WORK TASK — Below is a listing; restate from it, character for character, the lines beginning at the line holding "ordered AlP<sub>0.2</sub>Sb<sub>0.8</sub> (R3m)" and ending at the line holding "functional: OFR2", both included.

RECORD SET —
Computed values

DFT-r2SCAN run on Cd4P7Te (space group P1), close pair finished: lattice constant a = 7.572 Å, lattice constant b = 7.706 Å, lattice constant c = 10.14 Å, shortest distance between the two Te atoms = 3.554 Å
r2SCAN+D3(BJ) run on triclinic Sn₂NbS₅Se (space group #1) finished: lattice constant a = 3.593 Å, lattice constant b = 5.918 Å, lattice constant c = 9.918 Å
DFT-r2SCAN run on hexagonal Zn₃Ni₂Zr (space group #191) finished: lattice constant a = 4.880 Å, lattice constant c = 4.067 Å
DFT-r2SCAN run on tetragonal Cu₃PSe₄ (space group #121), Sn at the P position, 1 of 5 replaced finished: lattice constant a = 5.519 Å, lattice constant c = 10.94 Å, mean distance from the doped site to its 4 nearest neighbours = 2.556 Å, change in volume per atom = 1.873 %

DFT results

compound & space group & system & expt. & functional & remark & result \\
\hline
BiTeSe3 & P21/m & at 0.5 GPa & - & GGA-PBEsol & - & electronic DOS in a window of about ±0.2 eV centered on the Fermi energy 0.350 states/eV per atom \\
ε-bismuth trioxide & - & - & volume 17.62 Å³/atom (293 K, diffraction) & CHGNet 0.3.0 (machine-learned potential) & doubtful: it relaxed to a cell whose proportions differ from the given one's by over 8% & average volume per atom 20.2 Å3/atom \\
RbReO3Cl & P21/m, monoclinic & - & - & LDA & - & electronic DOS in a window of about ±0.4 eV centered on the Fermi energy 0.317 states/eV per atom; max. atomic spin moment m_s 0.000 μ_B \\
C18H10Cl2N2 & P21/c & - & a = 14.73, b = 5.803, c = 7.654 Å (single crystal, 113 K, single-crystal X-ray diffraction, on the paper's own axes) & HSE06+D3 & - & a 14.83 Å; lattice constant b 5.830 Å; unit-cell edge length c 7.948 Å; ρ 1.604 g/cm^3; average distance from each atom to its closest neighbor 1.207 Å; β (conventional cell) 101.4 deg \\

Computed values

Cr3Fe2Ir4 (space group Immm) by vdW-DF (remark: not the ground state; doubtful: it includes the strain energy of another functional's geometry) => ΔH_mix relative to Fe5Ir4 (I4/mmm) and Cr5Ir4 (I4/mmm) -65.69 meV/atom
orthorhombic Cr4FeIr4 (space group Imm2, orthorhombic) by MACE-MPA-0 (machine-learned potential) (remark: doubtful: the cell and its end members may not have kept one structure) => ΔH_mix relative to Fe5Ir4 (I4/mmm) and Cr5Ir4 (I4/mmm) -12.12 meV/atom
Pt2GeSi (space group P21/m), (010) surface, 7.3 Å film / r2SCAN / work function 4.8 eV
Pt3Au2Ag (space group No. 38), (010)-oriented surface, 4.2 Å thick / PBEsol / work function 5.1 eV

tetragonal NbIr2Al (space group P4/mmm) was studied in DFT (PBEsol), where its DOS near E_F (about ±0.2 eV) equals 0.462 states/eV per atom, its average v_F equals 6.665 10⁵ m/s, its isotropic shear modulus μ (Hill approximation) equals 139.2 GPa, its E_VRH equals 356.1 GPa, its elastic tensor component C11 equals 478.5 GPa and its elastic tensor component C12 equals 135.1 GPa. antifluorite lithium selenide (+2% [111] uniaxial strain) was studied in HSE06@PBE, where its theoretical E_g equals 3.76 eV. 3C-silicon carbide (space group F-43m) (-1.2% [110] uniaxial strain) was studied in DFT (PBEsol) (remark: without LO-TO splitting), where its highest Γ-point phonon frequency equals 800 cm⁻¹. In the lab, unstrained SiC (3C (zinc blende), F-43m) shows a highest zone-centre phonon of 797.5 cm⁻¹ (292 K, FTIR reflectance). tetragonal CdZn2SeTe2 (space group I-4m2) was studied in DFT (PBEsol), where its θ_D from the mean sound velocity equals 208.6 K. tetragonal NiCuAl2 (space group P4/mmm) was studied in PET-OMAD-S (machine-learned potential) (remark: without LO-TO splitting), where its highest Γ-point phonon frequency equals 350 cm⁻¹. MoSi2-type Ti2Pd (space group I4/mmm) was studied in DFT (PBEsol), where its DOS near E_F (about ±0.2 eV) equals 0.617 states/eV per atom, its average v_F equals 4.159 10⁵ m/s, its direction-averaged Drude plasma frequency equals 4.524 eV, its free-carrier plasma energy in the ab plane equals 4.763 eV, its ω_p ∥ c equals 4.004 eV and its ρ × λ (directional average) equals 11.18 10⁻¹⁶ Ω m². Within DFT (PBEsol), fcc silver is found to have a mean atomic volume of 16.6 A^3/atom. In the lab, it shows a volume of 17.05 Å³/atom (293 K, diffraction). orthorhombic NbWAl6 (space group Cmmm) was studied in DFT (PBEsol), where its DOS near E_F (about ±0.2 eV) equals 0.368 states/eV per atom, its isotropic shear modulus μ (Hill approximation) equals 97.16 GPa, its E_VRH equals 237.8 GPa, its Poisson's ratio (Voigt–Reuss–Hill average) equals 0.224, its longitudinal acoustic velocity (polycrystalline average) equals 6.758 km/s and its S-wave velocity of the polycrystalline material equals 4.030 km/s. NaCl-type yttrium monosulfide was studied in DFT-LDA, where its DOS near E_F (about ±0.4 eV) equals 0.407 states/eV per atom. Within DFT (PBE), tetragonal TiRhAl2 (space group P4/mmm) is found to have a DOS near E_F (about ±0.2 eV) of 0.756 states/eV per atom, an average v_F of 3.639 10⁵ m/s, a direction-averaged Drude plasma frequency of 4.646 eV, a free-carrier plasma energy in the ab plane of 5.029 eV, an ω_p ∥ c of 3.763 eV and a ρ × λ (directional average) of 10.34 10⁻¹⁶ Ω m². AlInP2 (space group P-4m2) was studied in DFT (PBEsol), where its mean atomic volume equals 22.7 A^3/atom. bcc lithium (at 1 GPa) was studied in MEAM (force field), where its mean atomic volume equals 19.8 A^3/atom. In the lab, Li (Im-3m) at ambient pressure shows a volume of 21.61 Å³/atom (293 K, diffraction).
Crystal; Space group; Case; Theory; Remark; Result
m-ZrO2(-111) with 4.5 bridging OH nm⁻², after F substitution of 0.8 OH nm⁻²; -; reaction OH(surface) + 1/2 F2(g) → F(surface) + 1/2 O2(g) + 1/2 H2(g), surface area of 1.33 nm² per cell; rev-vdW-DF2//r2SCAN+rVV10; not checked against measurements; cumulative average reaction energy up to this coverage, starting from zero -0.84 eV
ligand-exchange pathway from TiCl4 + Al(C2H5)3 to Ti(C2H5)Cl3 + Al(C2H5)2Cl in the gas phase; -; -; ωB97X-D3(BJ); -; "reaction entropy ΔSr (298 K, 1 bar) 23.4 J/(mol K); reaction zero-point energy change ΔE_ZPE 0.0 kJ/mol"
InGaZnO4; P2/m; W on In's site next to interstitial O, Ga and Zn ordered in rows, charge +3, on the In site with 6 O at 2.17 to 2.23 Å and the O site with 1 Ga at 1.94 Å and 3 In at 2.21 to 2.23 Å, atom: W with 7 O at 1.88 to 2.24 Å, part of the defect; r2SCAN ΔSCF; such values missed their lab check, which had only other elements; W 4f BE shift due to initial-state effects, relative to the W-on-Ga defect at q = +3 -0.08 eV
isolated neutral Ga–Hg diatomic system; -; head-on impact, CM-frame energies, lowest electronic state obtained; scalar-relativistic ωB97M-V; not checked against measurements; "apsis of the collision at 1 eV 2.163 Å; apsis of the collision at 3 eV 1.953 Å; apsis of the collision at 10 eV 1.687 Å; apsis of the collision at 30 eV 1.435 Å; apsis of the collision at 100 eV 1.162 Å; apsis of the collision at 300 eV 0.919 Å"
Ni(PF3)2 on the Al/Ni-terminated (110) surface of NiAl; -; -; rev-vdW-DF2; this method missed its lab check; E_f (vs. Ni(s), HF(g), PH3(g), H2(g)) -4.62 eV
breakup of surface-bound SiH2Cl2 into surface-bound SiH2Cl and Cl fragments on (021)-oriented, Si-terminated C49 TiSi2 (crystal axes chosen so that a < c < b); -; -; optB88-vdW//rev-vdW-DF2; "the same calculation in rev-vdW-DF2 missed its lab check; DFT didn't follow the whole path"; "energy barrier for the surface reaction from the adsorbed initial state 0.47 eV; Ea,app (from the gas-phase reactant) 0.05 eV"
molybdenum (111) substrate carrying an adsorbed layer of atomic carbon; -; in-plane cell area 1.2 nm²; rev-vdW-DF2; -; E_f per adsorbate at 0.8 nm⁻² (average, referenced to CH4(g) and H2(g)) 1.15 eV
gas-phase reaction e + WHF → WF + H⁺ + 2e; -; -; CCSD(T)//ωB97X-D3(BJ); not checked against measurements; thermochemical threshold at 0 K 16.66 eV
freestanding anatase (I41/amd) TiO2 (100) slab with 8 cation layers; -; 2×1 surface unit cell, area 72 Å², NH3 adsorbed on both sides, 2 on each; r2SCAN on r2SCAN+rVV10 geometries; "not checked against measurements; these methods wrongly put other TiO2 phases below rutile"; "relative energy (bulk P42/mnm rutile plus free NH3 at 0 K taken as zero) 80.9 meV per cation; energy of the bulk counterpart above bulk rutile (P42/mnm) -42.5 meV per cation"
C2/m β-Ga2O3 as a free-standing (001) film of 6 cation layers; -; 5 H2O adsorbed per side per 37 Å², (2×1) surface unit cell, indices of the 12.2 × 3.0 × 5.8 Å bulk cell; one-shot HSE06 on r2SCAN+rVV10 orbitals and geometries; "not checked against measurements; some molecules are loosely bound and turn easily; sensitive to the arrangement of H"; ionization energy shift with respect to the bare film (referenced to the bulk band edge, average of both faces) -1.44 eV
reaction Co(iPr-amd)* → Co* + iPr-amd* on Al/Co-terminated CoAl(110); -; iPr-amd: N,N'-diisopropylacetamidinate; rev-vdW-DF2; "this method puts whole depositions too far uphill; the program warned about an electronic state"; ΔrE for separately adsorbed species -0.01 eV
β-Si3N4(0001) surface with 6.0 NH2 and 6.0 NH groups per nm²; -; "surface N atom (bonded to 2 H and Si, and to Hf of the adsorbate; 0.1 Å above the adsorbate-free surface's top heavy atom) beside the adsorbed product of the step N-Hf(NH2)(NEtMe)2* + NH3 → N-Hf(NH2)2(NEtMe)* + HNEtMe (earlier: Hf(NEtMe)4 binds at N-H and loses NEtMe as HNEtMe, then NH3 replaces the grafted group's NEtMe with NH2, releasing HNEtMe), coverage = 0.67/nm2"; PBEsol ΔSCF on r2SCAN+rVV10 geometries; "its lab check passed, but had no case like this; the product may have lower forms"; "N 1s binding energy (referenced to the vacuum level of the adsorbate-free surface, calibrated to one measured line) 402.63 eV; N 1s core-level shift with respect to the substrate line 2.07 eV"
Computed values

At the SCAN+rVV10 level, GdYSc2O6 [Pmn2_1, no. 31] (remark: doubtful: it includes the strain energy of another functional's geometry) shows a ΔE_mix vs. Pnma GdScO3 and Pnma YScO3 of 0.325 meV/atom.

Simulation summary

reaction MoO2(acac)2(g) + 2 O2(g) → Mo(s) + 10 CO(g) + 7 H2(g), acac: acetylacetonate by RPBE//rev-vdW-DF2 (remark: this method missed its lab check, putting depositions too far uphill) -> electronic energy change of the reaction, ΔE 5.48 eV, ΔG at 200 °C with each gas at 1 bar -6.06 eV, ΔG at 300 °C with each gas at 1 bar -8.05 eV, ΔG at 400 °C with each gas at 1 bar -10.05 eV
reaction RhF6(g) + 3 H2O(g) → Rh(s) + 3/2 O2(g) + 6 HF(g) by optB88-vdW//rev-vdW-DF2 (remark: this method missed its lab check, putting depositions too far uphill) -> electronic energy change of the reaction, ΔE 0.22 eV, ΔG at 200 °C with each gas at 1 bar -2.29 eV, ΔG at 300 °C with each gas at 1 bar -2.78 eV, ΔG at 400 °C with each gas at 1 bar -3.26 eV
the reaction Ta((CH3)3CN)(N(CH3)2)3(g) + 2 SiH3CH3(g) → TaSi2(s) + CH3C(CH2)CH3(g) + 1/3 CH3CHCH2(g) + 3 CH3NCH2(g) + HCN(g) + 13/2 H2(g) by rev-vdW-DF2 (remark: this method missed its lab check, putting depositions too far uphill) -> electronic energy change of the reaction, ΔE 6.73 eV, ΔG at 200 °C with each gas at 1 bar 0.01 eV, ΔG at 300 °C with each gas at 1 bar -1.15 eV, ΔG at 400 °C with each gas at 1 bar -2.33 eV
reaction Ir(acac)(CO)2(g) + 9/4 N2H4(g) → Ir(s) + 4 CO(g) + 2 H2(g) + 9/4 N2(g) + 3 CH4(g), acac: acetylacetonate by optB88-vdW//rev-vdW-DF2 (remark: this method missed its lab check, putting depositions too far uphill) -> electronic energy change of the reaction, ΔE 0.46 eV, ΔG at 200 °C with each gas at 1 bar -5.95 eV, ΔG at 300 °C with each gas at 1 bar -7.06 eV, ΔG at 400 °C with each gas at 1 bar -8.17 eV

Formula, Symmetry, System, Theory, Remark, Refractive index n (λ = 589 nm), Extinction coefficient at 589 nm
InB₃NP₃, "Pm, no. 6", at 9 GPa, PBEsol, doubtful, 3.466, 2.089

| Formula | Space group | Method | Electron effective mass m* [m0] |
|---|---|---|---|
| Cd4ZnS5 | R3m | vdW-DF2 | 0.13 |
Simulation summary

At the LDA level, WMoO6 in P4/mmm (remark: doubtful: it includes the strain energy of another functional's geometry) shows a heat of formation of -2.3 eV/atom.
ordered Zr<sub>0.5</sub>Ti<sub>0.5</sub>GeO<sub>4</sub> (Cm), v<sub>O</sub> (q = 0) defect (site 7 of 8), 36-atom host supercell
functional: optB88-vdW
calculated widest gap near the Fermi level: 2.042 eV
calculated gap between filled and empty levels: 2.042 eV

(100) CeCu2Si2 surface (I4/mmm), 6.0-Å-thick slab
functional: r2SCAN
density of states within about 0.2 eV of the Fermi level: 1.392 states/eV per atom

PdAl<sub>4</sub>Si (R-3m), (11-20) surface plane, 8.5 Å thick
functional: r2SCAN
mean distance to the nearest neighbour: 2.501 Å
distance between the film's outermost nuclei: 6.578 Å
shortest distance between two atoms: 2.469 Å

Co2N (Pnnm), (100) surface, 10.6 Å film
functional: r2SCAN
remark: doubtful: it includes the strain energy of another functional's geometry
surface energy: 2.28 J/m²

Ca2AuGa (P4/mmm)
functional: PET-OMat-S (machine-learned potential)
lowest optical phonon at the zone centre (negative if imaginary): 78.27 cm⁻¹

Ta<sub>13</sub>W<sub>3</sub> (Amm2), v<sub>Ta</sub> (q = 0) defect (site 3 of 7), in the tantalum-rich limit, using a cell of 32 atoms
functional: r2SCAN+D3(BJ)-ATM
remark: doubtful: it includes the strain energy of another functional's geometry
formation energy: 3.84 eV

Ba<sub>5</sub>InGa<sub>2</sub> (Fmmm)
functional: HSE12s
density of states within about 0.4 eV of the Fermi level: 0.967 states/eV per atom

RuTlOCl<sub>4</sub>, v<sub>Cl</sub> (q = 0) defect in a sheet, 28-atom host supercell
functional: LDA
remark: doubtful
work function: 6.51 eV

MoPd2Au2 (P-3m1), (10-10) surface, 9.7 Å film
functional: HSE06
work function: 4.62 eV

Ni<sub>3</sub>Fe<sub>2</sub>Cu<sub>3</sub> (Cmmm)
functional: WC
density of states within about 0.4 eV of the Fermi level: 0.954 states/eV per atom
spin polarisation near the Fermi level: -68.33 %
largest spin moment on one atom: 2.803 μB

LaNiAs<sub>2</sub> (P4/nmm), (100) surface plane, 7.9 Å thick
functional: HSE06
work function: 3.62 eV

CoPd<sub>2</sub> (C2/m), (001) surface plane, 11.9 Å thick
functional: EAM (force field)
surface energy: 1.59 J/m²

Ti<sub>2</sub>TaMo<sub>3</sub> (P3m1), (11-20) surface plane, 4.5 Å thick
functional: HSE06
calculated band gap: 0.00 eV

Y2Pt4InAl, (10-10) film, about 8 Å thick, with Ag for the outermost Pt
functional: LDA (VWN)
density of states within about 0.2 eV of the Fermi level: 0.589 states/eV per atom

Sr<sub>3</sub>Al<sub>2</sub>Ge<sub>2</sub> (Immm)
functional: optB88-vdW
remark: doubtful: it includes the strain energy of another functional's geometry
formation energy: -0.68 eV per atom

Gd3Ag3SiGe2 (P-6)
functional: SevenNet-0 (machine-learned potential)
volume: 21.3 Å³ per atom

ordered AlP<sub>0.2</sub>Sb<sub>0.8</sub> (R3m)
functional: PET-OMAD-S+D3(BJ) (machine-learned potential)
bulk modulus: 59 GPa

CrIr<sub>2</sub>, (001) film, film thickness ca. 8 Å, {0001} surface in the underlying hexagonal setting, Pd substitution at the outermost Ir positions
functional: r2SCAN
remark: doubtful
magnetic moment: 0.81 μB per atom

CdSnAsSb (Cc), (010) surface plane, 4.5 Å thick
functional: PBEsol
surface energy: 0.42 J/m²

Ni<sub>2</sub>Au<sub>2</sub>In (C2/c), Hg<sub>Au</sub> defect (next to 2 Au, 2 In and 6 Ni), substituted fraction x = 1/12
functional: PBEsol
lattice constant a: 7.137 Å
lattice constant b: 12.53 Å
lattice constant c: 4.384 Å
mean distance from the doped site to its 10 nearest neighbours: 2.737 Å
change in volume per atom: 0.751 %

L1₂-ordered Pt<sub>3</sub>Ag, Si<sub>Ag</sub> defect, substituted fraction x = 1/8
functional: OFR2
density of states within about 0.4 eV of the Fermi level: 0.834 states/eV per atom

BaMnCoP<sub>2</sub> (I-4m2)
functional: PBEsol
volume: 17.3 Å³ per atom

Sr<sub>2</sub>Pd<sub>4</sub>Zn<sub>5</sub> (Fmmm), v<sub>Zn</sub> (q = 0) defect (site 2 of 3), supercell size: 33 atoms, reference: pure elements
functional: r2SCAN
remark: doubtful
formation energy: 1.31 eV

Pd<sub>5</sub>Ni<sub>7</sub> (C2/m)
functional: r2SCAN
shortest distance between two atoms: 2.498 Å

ANSWER TO THIS EXERCISE —
ordered AlP<sub>0.2</sub>Sb<sub>0.8</sub> (R3m)
functional: PET-OMAD-S+D3(BJ) (machine-learned potential)
bulk modulus: 59 GPa

CrIr<sub>2</sub>, (001) film, film thickness ca. 8 Å, {0001} surface in the underlying hexagonal setting, Pd substitution at the outermost Ir positions
functional: r2SCAN
remark: doubtful
magnetic moment: 0.81 μB per atom

CdSnAsSb (Cc), (010) surface plane, 4.5 Å thick
functional: PBEsol
surface energy: 0.42 J/m²

Ni<sub>2</sub>Au<sub>2</sub>In (C2/c), Hg<sub>Au</sub> defect (next to 2 Au, 2 In and 6 Ni), substituted fraction x = 1/12
functional: PBEsol
lattice constant a: 7.137 Å
lattice constant b: 12.53 Å
lattice constant c: 4.384 Å
mean distance from the doped site to its 10 nearest neighbours: 2.737 Å
change in volume per atom: 0.751 %

L1₂-ordered Pt<sub>3</sub>Ag, Si<sub>Ag</sub> defect, substituted fraction x = 1/8
functional: OFR2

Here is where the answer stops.